What is required: The answer must consist of every line from the data that holds the string "includes".

──────────────────────────────

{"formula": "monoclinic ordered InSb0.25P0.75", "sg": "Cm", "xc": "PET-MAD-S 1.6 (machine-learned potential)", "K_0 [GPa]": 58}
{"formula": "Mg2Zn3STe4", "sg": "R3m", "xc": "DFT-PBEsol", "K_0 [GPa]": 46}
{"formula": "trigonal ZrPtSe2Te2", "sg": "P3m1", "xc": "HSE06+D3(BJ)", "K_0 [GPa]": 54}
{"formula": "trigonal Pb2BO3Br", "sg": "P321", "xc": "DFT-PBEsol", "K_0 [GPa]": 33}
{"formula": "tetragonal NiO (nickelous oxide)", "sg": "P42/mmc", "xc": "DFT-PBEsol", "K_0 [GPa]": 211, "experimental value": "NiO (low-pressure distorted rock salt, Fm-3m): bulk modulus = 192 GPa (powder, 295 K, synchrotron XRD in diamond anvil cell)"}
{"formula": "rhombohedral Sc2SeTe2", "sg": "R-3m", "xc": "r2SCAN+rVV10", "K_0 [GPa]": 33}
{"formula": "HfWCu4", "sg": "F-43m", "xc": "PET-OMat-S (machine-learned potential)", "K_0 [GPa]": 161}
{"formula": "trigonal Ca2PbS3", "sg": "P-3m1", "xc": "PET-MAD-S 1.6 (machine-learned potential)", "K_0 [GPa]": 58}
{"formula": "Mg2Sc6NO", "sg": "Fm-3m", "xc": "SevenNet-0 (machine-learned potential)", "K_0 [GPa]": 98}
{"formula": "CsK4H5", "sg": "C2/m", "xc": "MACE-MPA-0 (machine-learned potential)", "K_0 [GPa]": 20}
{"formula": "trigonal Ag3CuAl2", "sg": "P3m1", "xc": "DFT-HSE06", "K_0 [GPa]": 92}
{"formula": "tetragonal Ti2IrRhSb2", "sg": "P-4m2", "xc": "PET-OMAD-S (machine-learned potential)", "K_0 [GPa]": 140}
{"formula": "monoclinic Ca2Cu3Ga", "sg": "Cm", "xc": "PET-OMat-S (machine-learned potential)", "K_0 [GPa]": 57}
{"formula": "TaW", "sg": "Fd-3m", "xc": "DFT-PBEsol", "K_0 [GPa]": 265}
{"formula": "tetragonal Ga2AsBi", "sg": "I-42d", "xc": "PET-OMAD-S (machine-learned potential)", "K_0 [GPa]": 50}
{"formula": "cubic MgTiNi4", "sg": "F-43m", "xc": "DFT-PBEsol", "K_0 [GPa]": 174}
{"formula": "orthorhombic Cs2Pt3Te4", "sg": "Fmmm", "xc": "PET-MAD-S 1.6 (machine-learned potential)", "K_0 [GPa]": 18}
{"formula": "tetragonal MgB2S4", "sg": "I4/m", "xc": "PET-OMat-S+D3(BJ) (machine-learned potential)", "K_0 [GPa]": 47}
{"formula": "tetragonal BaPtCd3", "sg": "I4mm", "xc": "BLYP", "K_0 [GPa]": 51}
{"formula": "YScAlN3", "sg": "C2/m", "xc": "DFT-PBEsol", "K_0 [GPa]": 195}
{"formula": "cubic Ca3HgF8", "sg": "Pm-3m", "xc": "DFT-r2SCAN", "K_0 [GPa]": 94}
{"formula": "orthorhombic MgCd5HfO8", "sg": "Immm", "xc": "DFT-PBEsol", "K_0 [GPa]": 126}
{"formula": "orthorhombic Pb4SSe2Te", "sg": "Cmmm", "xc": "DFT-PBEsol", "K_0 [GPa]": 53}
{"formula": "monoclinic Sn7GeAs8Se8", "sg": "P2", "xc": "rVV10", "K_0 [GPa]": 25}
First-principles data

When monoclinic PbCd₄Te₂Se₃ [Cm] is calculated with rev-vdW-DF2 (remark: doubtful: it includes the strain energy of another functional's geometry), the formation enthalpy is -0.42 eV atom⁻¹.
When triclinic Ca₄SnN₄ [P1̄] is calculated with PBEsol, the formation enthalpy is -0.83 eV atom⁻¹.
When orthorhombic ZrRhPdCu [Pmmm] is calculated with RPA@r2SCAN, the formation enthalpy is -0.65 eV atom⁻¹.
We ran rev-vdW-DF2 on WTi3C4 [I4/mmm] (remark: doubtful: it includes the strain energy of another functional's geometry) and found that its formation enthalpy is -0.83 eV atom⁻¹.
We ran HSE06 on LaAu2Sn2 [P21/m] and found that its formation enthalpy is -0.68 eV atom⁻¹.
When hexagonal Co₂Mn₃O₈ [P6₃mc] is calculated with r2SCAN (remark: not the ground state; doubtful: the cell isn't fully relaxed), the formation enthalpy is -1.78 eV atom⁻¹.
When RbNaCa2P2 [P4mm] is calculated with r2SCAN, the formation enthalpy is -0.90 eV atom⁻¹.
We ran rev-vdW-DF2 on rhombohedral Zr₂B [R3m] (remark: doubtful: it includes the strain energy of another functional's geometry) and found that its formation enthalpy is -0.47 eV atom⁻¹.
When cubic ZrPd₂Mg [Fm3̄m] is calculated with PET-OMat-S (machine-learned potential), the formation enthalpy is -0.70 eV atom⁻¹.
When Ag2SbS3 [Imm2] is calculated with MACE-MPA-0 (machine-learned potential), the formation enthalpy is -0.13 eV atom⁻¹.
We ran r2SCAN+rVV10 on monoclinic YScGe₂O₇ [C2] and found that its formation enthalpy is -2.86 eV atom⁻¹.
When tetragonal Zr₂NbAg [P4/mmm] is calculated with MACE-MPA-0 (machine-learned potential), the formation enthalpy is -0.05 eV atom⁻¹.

──────────────────────────────

Written response:
When monoclinic PbCd₄Te₂Se₃ [Cm] is calculated with rev-vdW-DF2 (remark: doubtful: it includes the strain energy of another functional's geometry), the formation enthalpy is -0.42 eV atom⁻¹.
We ran rev-vdW-DF2 on WTi3C4 [I4/mmm] (remark: doubtful: it includes the strain energy of another functional's geometry) and found that its formation enthalpy is -0.83 eV atom⁻¹.
We ran rev-vdW-DF2 on rhombohedral Zr₂B [R3m] (remark: doubtful: it includes the strain energy of another functional's geometry) and found that its formation enthalpy is -0.47 eV atom⁻¹.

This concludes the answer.